◆ What you should do ◆
What you return must match the material exactly, with every line present.

◆ Data shown ◆
—————
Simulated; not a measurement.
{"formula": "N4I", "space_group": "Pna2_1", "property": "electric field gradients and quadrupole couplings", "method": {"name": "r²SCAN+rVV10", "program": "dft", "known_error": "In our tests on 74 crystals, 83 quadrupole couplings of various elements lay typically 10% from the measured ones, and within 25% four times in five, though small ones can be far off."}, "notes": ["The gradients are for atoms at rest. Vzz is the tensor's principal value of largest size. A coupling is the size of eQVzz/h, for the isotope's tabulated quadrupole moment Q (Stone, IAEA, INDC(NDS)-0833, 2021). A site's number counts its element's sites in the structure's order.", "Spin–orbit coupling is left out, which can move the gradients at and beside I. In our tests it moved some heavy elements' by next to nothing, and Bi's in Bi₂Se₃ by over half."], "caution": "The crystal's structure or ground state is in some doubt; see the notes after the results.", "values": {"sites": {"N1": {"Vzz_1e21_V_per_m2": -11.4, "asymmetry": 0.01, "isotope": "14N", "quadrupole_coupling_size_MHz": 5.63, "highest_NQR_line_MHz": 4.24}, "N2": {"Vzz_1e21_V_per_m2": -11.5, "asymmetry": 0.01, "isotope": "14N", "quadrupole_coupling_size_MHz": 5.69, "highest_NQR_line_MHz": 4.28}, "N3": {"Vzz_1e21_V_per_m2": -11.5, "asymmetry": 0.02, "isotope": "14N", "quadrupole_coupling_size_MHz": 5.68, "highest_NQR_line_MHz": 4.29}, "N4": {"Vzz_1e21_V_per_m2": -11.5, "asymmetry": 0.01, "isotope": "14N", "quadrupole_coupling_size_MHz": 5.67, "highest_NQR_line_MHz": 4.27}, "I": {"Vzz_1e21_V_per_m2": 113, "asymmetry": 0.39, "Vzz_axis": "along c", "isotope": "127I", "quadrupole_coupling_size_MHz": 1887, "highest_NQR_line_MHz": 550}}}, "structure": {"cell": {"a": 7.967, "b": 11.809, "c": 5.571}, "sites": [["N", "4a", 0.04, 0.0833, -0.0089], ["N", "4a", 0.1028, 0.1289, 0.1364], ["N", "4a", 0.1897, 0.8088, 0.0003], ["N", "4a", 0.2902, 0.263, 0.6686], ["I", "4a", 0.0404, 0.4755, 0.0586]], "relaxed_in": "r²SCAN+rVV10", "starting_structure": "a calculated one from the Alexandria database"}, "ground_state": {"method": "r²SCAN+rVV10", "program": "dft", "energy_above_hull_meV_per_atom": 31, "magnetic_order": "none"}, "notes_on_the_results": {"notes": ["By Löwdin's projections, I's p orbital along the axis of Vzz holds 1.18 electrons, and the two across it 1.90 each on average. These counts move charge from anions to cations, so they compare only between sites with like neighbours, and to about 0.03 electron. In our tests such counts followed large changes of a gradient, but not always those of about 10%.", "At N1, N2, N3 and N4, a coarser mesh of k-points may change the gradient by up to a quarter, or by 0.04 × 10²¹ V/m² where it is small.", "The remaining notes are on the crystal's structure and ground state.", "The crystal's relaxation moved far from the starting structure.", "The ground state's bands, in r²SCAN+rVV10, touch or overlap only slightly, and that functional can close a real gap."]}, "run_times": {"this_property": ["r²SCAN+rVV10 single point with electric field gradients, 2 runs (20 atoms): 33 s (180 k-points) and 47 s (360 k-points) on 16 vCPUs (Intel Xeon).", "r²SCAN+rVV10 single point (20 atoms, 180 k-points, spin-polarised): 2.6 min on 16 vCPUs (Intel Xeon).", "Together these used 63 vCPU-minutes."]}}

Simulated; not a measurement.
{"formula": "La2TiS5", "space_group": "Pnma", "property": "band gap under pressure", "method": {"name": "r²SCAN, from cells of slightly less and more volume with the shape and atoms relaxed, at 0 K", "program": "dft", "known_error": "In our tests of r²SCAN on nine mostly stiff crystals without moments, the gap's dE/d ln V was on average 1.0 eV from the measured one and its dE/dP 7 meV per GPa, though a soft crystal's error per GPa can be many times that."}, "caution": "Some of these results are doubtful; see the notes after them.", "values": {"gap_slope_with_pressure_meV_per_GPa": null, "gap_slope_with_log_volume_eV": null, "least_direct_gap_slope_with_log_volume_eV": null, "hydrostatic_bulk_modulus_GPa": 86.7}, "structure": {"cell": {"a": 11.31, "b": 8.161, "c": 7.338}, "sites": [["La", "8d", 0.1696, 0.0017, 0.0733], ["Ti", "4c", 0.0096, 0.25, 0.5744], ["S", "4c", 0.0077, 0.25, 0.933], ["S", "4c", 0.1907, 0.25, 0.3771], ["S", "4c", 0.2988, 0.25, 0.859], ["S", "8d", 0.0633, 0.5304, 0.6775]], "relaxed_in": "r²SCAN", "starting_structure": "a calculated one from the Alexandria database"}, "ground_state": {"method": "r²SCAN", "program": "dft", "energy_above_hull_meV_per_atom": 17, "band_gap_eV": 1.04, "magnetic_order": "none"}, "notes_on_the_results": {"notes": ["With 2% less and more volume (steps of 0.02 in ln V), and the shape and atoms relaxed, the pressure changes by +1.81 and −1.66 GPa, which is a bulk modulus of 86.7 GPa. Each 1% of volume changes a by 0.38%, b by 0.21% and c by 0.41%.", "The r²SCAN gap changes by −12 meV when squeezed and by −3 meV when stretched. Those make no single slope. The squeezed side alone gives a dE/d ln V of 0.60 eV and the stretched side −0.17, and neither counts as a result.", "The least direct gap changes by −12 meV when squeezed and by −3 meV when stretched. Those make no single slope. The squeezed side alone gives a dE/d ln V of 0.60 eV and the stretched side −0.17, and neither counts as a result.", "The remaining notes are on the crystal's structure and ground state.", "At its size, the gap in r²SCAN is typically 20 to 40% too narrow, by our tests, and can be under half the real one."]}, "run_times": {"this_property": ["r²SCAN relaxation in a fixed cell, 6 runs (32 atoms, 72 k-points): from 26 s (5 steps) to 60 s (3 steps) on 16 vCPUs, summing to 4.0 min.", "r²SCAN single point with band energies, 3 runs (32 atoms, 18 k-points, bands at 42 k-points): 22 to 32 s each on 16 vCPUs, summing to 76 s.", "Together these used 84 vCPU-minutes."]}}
—————
◆ Written solution ◆
Simulated; not a measurement.
{"formula": "N4I", "space_group": "Pna2_1", "property": "electric field gradients and quadrupole couplings", "method": {"name": "r²SCAN+rVV10", "program": "dft", "known_error": "In our tests on 74 crystals, 83 quadrupole couplings of various elements lay typically 10% from the measured ones, and within 25% four times in five, though small ones can be far off."}, "notes": ["The gradients are for atoms at rest. Vzz is the tensor's principal value of largest size. A coupling is the size of eQVzz/h, for the isotope's tabulated quadrupole moment Q (Stone, IAEA, INDC(NDS)-0833, 2021). A site's number counts its element's sites in the structure's order.", "Spin–orbit coupling is left out, which can move the gradients at and beside I. In our tests it moved some heavy elements' by next to nothing, and Bi's in Bi₂Se₃ by over half."], "caution": "The crystal's structure or ground state is in some doubt; see the notes after the results.", "values": {"sites": {"N1": {"Vzz_1e21_V_per_m2": -11.4, "asymmetry": 0.01, "isotope": "14N", "quadrupole_coupling_size_MHz": 5.63, "highest_NQR_line_MHz": 4.24}, "N2": {"Vzz_1e21_V_per_m2": -11.5, "asymmetry": 0.01, "isotope": "14N", "quadrupole_coupling_size_MHz": 5.69, "highest_NQR_line_MHz": 4.28}, "N3": {"Vzz_1e21_V_per_m2": -11.5, "asymmetry": 0.02, "isotope": "14N", "quadrupole_coupling_size_MHz": 5.68, "highest_NQR_line_MHz": 4.29}, "N4": {"Vzz_1e21_V_per_m2": -11.5, "asymmetry": 0.01, "isotope": "14N", "quadrupole_coupling_size_MHz": 5.67, "highest_NQR_line_MHz": 4.27}, "I": {"Vzz_1e21_V_per_m2": 113, "asymmetry": 0.39, "Vzz_axis": "along c", "isotope": "127I", "quadrupole_coupling_size_MHz": 1887, "highest_NQR_line_MHz": 550}}}, "structure": {"cell": {"a": 7.967, "b": 11.809, "c": 5.571}, "sites": [["N", "4a", 0.04, 0.0833, -0.0089], ["N", "4a", 0.1028, 0.1289, 0.1364], ["N", "4a", 0.1897, 0.8088, 0.0003], ["N", "4a", 0.2902, 0.263, 0.6686], ["I", "4a", 0.0404, 0.4755, 0.0586]], "relaxed_in": "r²SCAN+rVV10", "starting_structure": "a calculated one from the Alexandria database"}, "ground_state": {"method": "r²SCAN+rVV10", "program": "dft", "energy_above_hull_meV_per_atom": 31, "magnetic_order": "none"}, "notes_on_the_results": {"notes": ["By Löwdin's projections, I's p orbital along the axis of Vzz holds 1.18 electrons, and the two across it 1.90 each on average. These counts move charge from anions to cations, so they compare only between sites with like neighbours, and to about 0.03 electron. In our tests such counts followed large changes of a gradient, but not always those of about 10%.", "At N1, N2, N3 and N4, a coarser mesh of k-points may change the gradient by up to a quarter, or by 0.04 × 10²¹ V/m² where it is small.", "The remaining notes are on the crystal's structure and ground state.", "The crystal's relaxation moved far from the starting structure.", "The ground state's bands, in r²SCAN+rVV10, touch or overlap only slightly, and that functional can close a real gap."]}, "run_times": {"this_property": ["r²SCAN+rVV10 single point with electric field gradients, 2 runs (20 atoms): 33 s (180 k-points) and 47 s (360 k-points) on 16 vCPUs (Intel Xeon).", "r²SCAN+rVV10 single point (20 atoms, 180 k-points, spin-polarised): 2.6 min on 16 vCPUs (Intel Xeon).", "Together these used 63 vCPU-minutes."]}}

Simulated; not a measurement.
{"formula": "La2TiS5", "space_group": "Pnma", "property": "band gap under pressure", "method": {"name": "r²SCAN, from cells of slightly less and more volume with the shape and atoms relaxed, at 0 K", "program": "dft", "known_error": "In our tests of r²SCAN on nine mostly stiff crystals without moments, the gap's dE/d ln V was on average 1.0 eV from the measured one and its dE/dP 7 meV per GPa, though a soft crystal's error per GPa can be many times that."}, "caution": "Some of these results are doubtful; see the notes after them.", "values": {"gap_slope_with_pressure_meV_per_GPa": null, "gap_slope_with_log_volume_eV": null, "least_direct_gap_slope_with_log_volume_eV": null, "hydrostatic_bulk_modulus_GPa": 86.7}, "structure": {"cell": {"a": 11.31, "b": 8.161, "c": 7.338}, "sites": [["La", "8d", 0.1696, 0.0017, 0.0733], ["Ti", "4c", 0.0096, 0.25, 0.5744], ["S", "4c", 0.0077, 0.25, 0.933], ["S", "4c", 0.1907, 0.25, 0.3771], ["S", "4c", 0.2988, 0.25, 0.859], ["S", "8d", 0.0633, 0.5304, 0.6775]], "relaxed_in": "r²SCAN", "starting_structure": "a calculated one from the Alexandria database"}, "ground_state": {"method": "r²SCAN", "program": "dft", "energy_above_hull_meV_per_atom": 17, "band_gap_eV": 1.04, "magnetic_order": "none"}, "notes_on_the_results": {"notes": ["With 2% less and more volume (steps of 0.02 in ln V), and the shape and atoms relaxed, the pressure changes by +1.81 and −1.66 GPa, which is a bulk modulus of 86.7 GPa. Each 1% of volume changes a by 0.38%, b by 0.21% and c by 0.41%.", "The r²SCAN gap changes by −12 meV when squeezed and by −3 meV when stretched. Those make no single slope. The squeezed side alone gives a dE/d ln V of 0.60 eV and the stretched side −0.17, and neither counts as a result.", "The least direct gap changes by −12 meV when squeezed and by −3 meV when stretched. Those make no single slope. The squeezed side alone gives a dE/d ln V of 0.60 eV and the stretched side −0.17, and neither counts as a result.", "The remaining notes are on the crystal's structure and ground state.", "At its size, the gap in r²SCAN is typically 20 to 40% too narrow, by our tests, and can be under half the real one."]}, "run_times": {"this_property": ["r²SCAN relaxation in a fixed cell, 6 runs (32 atoms, 72 k-points): from 26 s (5 steps) to 60 s (3 steps) on 16 vCPUs, summing to 4.0 min.", "r²SCAN single point with band energies, 3 runs (32 atoms, 18 k-points, bands at 42 k-points): 22 to 32 s each on 16 vCPUs, summing to 76 s.", "Together these used 84 vCPU-minutes."]}}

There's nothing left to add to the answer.